The paper provides direct experimental evidence that the CDW phase in EuAl4 has non-centrosymmetric symmetry, clarifying the nature of its ordered phases and potential for skyrmion stabilization.

Findings

The CDW in EuAl4 is a transverse, non-centrosymmetric phase.

Broken inversion symmetry suggests Dzyaloshinskii-Moriya interactions enable skyrmion formation.

Temperature-dependent x-ray diffraction confirms the non-centrosymmetric orthorhombic symmetry.

Abstract

EuAl$_4$ exhibits a complex phase diagram, including the development of a charge density wave (CDW) below $T_{CDW} = 145$ K. Below $T_{N}=15.4$ K, a series of antiferromagnetically (AFM) ordered phases appear, while non-trivial topological phases, like skyrmion lattices, are stabilized under an applied magnetic field.
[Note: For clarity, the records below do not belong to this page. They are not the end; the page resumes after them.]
Simulation summary

Pca2₁ HfO₂ with 6.25% La on cation sites, compensated by vacancies on 1.56% of O sites (relaxed lattice parameters and positions (zero stress), one Hf₃₀La₂O₆₃ SQS, no configurational averaging) was studied in r²SCAN, where its ⟨ε^S⟩, static relative permittivity equals 22.8, its static k value along the long a-axis at fixed strain equals 20.4, its static dielectric constant along b at fixed strain equals 24.0 and its κ along the polar axis c (static, fixed strain) equals 23.8. The complex formed by F at the O position and S at the O position in monoclinic HfO₂ (P2₁/c) (charge state +1, at the O site coordinated by 3 Hf at 2.04–2.14 Å) was studied in r²SCAN, where its Hf Bader charge (one atom, 3.7 Å from the defect center) equals 2.56 e, its O Bader charge (one atom, 3.9 Å from the defect center) equals -1.35 e, its O Bader charge (one atom, 4.4 Å from the defect center) equals -1.34 e and its O Bader charge (one atom, 5.6 Å from the defect center) equals -1.33 e. Within r²SCAN, Al-site Cl at the [11̄0] symmetric tilt Σ3 (112) grain boundary in CsCl-type RuAl (replacing the most tightly squeezed aluminum atom, one solute atom for every 0.87 nm²) (remark: not checked against measurements; the host has moments that may be an artifact) is found to have a solute binding energy relative to a substitutional site in bulk RuAl, negative if bound of -0.04 eV. WBr adsorbed on the W (110) facet was studied in RPBE//rev-vdW-DF2 (remark: the same calculation in rev-vdW-DF2 missed its lab check; some starts fell apart, so it may be short-lived), where its formation energy referenced to solid W and gas-phase HBr and H₂ equals -0.65 eV. Within transition-state theory on HSE06-D3(BJ)//r²SCAN+rVV10, the reaction [C2H3O2]* + Mo(NtBu)2(NMe2)2 → NMe2* + [C2H3O2]Mo(NtBu)2(NMe2) (Mo(NtBu)2(NMe2)2 = bis(tert-butylimido)bis(dimethylamido)molybdenum) at a full inhibitor layer of acetic acid (bound by AcOH + NH2* → C2H3O2* + NH3; 4.3 per nm²) on amorphous Si₃N₄, surface groups: 4.3 NH₂/nm² + 4.3 NH/nm² (at a gas pressure of 10 Pa, in a 1.16 nm² simulation cell) (remark: not checked against measurements; an unconfirmed saddle; crowded by its periodic images; its edge-sharing tetrahedra may be unusually reactive; one patch of a glass that a learned potential made; other bonds change too; the slab has a lower form; with estimated vibrations) is found to have a log10 of net reaction events per site per second at 150 °C, disregarding competing reactions of -25.1, a log10 of net reaction events per site per second at 250 °C, disregarding competing reactions of -21.3 and a log10 of net reaction events per site per second at 350 °C, disregarding competing reactions of -18.7. O_i in a-In-Ga-Zn-O (In:Ga:Zn = 1:4:1) (site where the 0 charge state forms a peroxide anion, each O coordinated to two Ga, at 1.95 and 2.09 Å for one O and 1.92 and 1.96 Å for the other) was studied in r²SCAN (remark: a learned potential made the glass; not checked against measurements, and a related check on crystals missed; a single hole may be bound too weakly; one site in one model), where its trap depth E_c − E_t (0/-) equals 1.27 eV, its trap depth E_c − E_t (-/2-) equals 1.32 eV, its trap level E_t − E_v (0/-) equals 0.29 eV and its trap level E_t − E_v (-/2-) equals 0.24 eV. Within a collision-limit estimate on PBE0-D3(BJ), the gas-phase reaction VCl3(SMe) → VCl3 + SMe (remark: not checked against measurements) is found to have a log10 of the upper-bound first-order rate constant (s⁻¹) in the high-pressure limit at 200 °C of -5.2, a log10 of the upper-bound first-order rate constant (s⁻¹) in the high-pressure limit at 300 °C of -1.1 and a log10 of the upper-bound first-order rate constant (s⁻¹) in the high-pressure limit at 400 °C of 1.8. Within rev-vdW-DF2//r²SCAN+rVV10, the reaction 1/2 F2(g) → F(surface) on initially clean Mo(110) after adsorption of 7.2 F atoms per nm² (surface unit cell of 0.84 nm²) (remark: r2SCAN+rVV10 missed its lab check) is found to have a mean ΔE_rxn from zero up to this coverage of -4.08 eV and an average reaction energy from 4.8 per nm² to this coverage of -4.12 eV. An O atom (bonded to 2 In and 2 Zn; 3.52 Å from the defect) at interstitial H (charge -1; as a hydroxyl; nearest metals Zn at 2.0 Å, In at 2.4 Å, In at 2.7 Å, In at 2.7 Å and In at 3.0 Å) in amorphous In-Zn oxide (In:Zn = 1:1) was studied in HSE06 on r²SCAN geometries (remark: such values missed their lab check; a learned potential made the glass; metals trap two of the electrons, and in HSE06 such forms are almost never as stable as charge +1), where its ¹⁷O quadrupolar coupling constant C_Q equals -2.05 MHz. Within PBEsol on HSE06 geometries, the model's only O atom bonded to two Zn and one In in the amorphous In3GaZn2O8 in a stack of amorphous In₃GaZn₂O₈ capped with amorphous HfO₂ (remark: atoms' shifts narrowly missed their lab check; one small model of the interface) is found to have an O 1s binding energy shift without final-state screening, with zero at the mean line inside the amorphous In₃GaZn₂O₈ film of -0.08 eV. Within RPBE//rev-vdW-DF2, the reaction CN* → C* + N* on Ir(111) precovered with 3.9 C per nm² (1.03 nm² cell) (remark: the barrier may be too high, as the path starts above the reactants' lowest state; the layer rearranges into a higher form than its reference, and a lower one may exist; the search may have missed a lower arrangement of the layer) is found to have a forward barrier E_a,fwd, referenced to the adsorbed reactant of 2.50 eV, a transition-state energy relative to the separately adsorbed products of 1.68 eV and a ΔΔE_TS (covered − clean, each vs. gas phase) of 1.00 eV. Gd at the Si position in zinc-blende SiC (1×10²⁰ cm⁻³ of defects in the -1 charge state, neglecting phonon-carrier scattering) was studied in HSE06 (partly with r²SCAN force constants) + T-matrix and Boltzmann transport (remark: the same calculation in r2SCAN missed its lab check on dopants that give free carriers; the defect's scattering is probably a little low; from a small supercell, whose images affect the defect strongly), where its mean phonon-defect scattering rate τ⁻¹ at a frequency of 2 THz equals 5.4 ns⁻¹, its mean phonon-defect scattering rate τ⁻¹ at a frequency of 3 THz equals 610 ns⁻¹, its mean phonon-defect scattering rate τ⁻¹ at a frequency of 4 THz equals 180 ns⁻¹, its mean phonon-defect scattering rate τ⁻¹ at a frequency of 6 THz equals 73 ns⁻¹, its mean phonon-defect scattering rate τ⁻¹ at a frequency of 8 THz equals 100 ns⁻¹ and its mean phonon-defect scattering rate τ⁻¹ at a frequency of 12 THz equals 75 ns⁻¹.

Calculated properties

Rh(111) with 9.1 F/nm² on the terrace, etch step *RhF2 + *F → RhF3(g) (the Rh is an adatom, and takes F from the terrace), 0.99 nm² supercell by rev-vdW-DF2//r2SCAN+rVV10 (remark: not checked against measurements; its electronic state is in doubt; r2SCAN+rVV10's magnetism here may be an artefact; the open-shell product is less sure) => reaction energy (to the separated products) 2.14 eV, desorption energy of the gaseous product 2.12 eV, desorption energy of the gaseous product (from its lowest adsorbed form found) 2.53 eV
H-transfer step from adsorbed CH2C(CH2)CH2O to the Ru(10-15) surface, CH2C(CH2)CH2O* → CH2C(CH)CH2O* + H* by optB88-vdW//rev-vdW-DF2 (remark: not checked against measurements) => reaction energy (each species adsorbed separately) 0.06 eV
CH3N(CH)CH(a) → CH3NCH(a) + CH(a), RhAl(110), Al/Rh termination by optB88-vdW//rev-vdW-DF2 (remark: not checked against measurements) => reaction energy (each species adsorbed separately) -0.20 eV
adsorbate reaction BCl* + H* ⟶ HCl* + B* on the (0001) surface of cobalt by r2SCAN+rVV10//rev-vdW-DF2 (remark: not checked against measurements) => reaction energy (each species adsorbed separately) 2.27 eV
clean strained Si(001)-(2×1), ε_∥ = +1.5%, reaction S (adatom) + Si (top layer) → S (top layer) + Si (adatom) (an adatom's exchange into the top layer), 2.44 nm² supercell by RPBE//r2SCAN+rVV10 (remark: not checked against measurements; a bare dimer is flat rather than buckled in some state; on this stretched face a flat dimer may be lower) => reaction energy 1.05 eV, reaction energy (to the product, at the best site found) 0.99 eV
amorphous SiO2 with 4.1 OH per nm², carrying the product of O-H* + MoCp2H2 → O-MoH(C5H5)2* + H2, reaction MoH(C5H5)2* + H2 → MoH2(C5H5)* + CpH, 1.45 nm² cell by r2SCAN+rVV10 (remark: not checked against measurements; one patch of a glass that a learned potential made; the precursor's own reaction is doubtful; the slab has a lower form) => reaction energy (from the separated reactants to the separated products) 2.04 eV
bare (110) face of molybdenum, reaction Mo(CO)6 → Mo(CO)5* + CO* at a full inhibitor layer of methanesulfonic acid (bound by MeSO3H → CH3SO3* + ½ H2; 5.9 per nm²), less one molecule per cell,, surface cell area 1.54 nm² by optB88-vdW//r2SCAN+rVV10 (remark: not checked against measurements; the reference layer relaxed to a lower form) => reaction energy (from the separated reactants to the adsorbed products) 0.02 eV
bare (110) face of tungsten, reaction HfCp(NMe2)3 → Hf(C5H5)(NMe2)2* + NMe2* (HfCp(NMe2)3 = (cyclopentadienyl)tris(dimethylamido)hafnium) at a full inhibitor layer of bis(dimethylamino)dimethylsilane (bound by SiMe2(NMe2)2 → SiC4H12N* + C2H6N*; 1.3 per nm²), surface cell area 1.48 nm² by r2SCAN+rVV10 (remark: not checked against measurements; the inhibitors move aside, over an unknown barrier) => reaction energy (from the separated reactants to the adsorbed products) 1.13 eV
reaction cyclo[C(CCH2)CCHCHCH]* → cyclo[CCCHCHCH]* + CH2C* on Si-terminated NiSi2(111) by rev-vdW-DF2 (remark: not checked against measurements) => reaction energy (each species adsorbed separately) 0.53 eV
the reaction Ta((CH3)3CN)(N(CH3)2)(NH)* → Ta((CH3)3CN)(HN(CH3)2)N* on N-terminated ε-TaN(10-11) by optB88-vdW//rev-vdW-DF2 (remark: this method puts whole depositions too far uphill) => reaction energy (each species adsorbed separately) 0.51 eV
surface decomposition of CH2NCH* to CHNCH* + H* on the Si termination of tetragonal-phase MoSi2(112) by rev-vdW-DF2 (remark: not checked against measurements; the surface itself rearranges) => reaction energy (each species adsorbed separately) 0.38 eV
the reaction Al(CH3CH(CH2)CH3)2(dmap)* → Al(CH3CH(CH2)CH3)(dmap)* + CH3CH(CH2)CH3* on Al/Ni-terminated NiAl(110), dmap: 1-dimethylamino-2-propoxide by optB88-vdW//rev-vdW-DF2 (remark: this method puts whole depositions too far uphill) => reaction energy (each species adsorbed separately) 0.04 eV
elementary step NH* → H* + N* on the Si-terminated (111) surface of C54-TiSi2 by RPBE//rev-vdW-DF2 (remark: not checked against measurements) => reaction energy (each species adsorbed separately) -0.04 eV
CH2CCHC* + O* → CHCCHC* + OH* on Ir(111) by RPBE//rev-vdW-DF2 (remark: not checked against measurements) => reaction energy (each species adsorbed separately) 0.45 eV
reaction Ru(acac)2(CO)2* → Ru(acac)2(CO)* + CO* on Al-terminated RuAl(100), acac: acetylacetonate by r2SCAN+rVV10//rev-vdW-DF2 (remark: this method puts whole depositions too far uphill) => reaction energy (each species adsorbed separately) -1.10 eV
clean Si(001)-2×1, with its top layer of Bi, reaction 2 Bi (top layer) → Bi2(g) + a dimer vacancy (desorption of a group V dimer) at the two atoms of one dimer (bare Bi and bare Bi), 2.36 nm² cell by r2SCAN+rVV10 (remark: not checked against measurements; for the first to leave a perfect terrace) => reaction energy (to the separated products) 3.80 eV
loss of one H atom from adsorbed C2H5 to the Al/Co-terminated CoAl(110) surface, leaving C2H4* and H* by RPBE//rev-vdW-DF2 (remark: not checked against measurements) => reaction energy (each species adsorbed separately) -0.54 eV
H-covered GaN(0001), reaction InCH3(g) + H* → InH(CH3)* (insertion in a surface bond) at a surface Ga atom, H on three top atoms in four, 1.05 nm² cell by r2SCAN+rVV10 (remark: not checked against measurements; other bonds change too) => reaction energy (from the separated reactants to the product) -2.21 eV
the reaction SiClOC(CH3)(CHC(CH3)(O))* → SiOC(CH3)(CHC(CH3)(O))* + Cl* on Si-terminated CoSi2(111) by optB88-vdW//rev-vdW-DF2 (remark: not checked against measurements) => reaction energy (each species adsorbed separately) 0.57 eV
clean Si(001)-2×1, reaction Ge (second layer) + Si (top layer) → Ge (top layer) + Si (second layer) (direct exchange between the top two layers; the two bonded atoms swap places directly, with no adatom or vacancy to help), 2.36 nm² cell by r2SCAN+rVV10 (remark: not checked against measurements; a bare dimer is flat rather than buckled in some state) => reaction energy -0.15 eV, reaction energy (to the product, at the best site found) -0.33 eV
decomposition of adsorbed SiHCl to adsorbed SiH and adsorbed Cl on silicon-terminated TiSi(210) (indexed with b < c < a) by rev-vdW-DF2 (remark: not checked against measurements) => reaction energy (each species adsorbed separately) 0.00 eV
loss of one H atom from adsorbed CH3CHCH3 to the Ni/Si-terminated NiSi(111) surface, leaving CH3CCH3* and H* by r2SCAN+rVV10//rev-vdW-DF2 (remark: not checked against measurements) => reaction energy (each species adsorbed separately) 0.29 eV
the reaction Ti(NH)I2* → TiI2* + NH* on N/Ti-terminated TiN(100) by RPBE//rev-vdW-DF2 (remark: this method puts whole depositions too far uphill) => reaction energy (each species adsorbed separately) 1.91 eV
reaction AlCpCl* → AlCl* + (Cp)* on Al-terminated θ-CuAl2(001) by rev-vdW-DF2 (remark: this method puts whole depositions too far uphill) => reaction energy (each species adsorbed separately) 0.04 eV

The symmetries of the variously ordered phases are a major issue concerning the understanding of the stabilization of the ordered phases as well as concerning the interplay between the various types of order. EuAl$_4$ at room temperature has tetragonal symmetry with space group $I4/mmm$. The CDW phase has an incommensurately modulated crystal structure described by the modulation wave vector $\mathbf{q} \approx 0.17\mathbf{c}^{*}$. On the basis of various experiments, including elastic and inelastic x-ray scattering, and second-harmonic generation, it has been proposed that the symmetry of the CDW phase of EuAl$_4$ could be centrosymmetric orthorhombic, non-centrosymmetric orthorhombic or non-centrosymmetric tetragonal. Here, we report temperature-dependent, single-crystal x-ray diffraction experiments that show that the CDW is a transverse CDW with phason disorder, and with non-centrosymmetric symmetry according to the orthorhombic superspace group $F222(0\,0\,\sigma)00s$.Essential for this finding is the availability of a sufficient number of second-order ($2\mathbf{q}$) satellite reflections in the x-ray diffraction data set. The broken inversion symmetry implies that skyrmions might form due to Dzyaloshinskii-Moriya (DM) interactions, instead of a more exotic mechanism as it is required for centrosymmetric structures.